* What to produce *
According to the thread on implicit concatenation of adjacent string literals, which explicit operator does D require for concatenating string literals?

* Passage provided *
====================

Thread overview
Implicit concatenation of adjacent string literals
Jun 25, 2023
Cecil Ward
Jun 25, 2023
Cecil Ward
Jun 25, 2023
Dave P.
Jun 25, 2023
Cecil Ward
Jun 25, 2023
Mathias LANG
June 25, 2023
This is not supported in D and to concatenate string literals an explicit ‘~’ operator is required. I’m in two minds as to whether that is a good thing, and am not settling either way. I would be interested to know what the arguments were for and against, when this design aspect was chosen.
June 25, 2023
This use to work.

It was removed a few years ago.
June 25, 2023
On Sunday, 25 June 2023 at 21:22:49 UTC, Richard (Rikki) Andrew Cattermole wrote:
> This use to work.
>
> It was removed a few years ago.

I think so too. I recently had to rework a lot of old code because of it, a real nuisance. Was it thought that null concat was dangerous somehow? A recipe for potential for some kind of mistakes? I presume that reinstating it would be safe enough? If there’s any reason to.
June 25, 2023

On Sunday, 25 June 2023 at 21:30:52 UTC, Cecil Ward wrote:

>

On Sunday, 25 June 2023 at 21:22:49 UTC, Richard (Rikki) Andrew Cattermole wrote:

>

This use to work.

It was removed a few years ago.

I think so too. I recently had to rework a lot of old code because of it, a real nuisance. Was it thought that null concat was dangerous somehow? A recipe for potential for some kind of mistakes? I presume that reinstating it would be safe enough? If there’s any reason to.

It’s easy to make this mistake:

const x = [
     "foo"
     "bar",
     "baz"
];

x only has 2 elements, when it looks like it has 3.

June 25, 2023
On Sunday, 25 June 2023 at 21:39:13 UTC, Dave P. wrote:
> On Sunday, 25 June 2023 at 21:30:52 UTC, Cecil Ward wrote:
>> On Sunday, 25 June 2023 at 21:22:49 UTC, Richard (Rikki) Andrew Cattermole wrote:
>>> This use to work.
>>>
>>> It was removed a few years ago.
>>
>> I think so too. I recently had to rework a lot of old code because of it, a real nuisance. Was it thought that null concat was dangerous somehow? A recipe for potential for some kind of mistakes? I presume that reinstating it would be safe enough? If there’s any reason to.

====================

* Dataset records *

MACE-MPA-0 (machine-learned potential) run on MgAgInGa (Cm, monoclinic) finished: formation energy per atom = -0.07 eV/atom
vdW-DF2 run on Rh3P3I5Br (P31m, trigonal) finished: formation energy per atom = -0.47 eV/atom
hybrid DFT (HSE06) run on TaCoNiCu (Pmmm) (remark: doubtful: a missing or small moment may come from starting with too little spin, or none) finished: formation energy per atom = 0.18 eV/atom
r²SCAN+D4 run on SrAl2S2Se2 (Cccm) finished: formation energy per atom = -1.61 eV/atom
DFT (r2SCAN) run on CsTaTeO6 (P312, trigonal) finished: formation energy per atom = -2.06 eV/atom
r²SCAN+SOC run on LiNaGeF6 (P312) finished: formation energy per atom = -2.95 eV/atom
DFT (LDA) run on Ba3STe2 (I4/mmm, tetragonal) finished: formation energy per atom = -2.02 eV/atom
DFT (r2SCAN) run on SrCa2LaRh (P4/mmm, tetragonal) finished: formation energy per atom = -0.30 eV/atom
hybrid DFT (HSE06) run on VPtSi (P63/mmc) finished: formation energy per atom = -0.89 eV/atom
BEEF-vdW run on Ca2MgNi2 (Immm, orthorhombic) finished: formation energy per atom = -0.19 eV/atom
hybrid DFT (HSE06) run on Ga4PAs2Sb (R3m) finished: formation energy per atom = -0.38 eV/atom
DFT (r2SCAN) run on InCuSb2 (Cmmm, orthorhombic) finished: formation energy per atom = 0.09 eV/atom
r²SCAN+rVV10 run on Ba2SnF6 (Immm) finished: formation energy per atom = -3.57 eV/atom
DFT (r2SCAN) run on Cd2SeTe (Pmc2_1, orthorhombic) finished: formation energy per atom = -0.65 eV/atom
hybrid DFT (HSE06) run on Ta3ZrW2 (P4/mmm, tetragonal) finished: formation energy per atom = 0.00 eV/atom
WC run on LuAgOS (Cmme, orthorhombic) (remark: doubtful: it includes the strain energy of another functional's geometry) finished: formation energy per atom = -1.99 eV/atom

====================

* Reply *
The ‘~’ operator.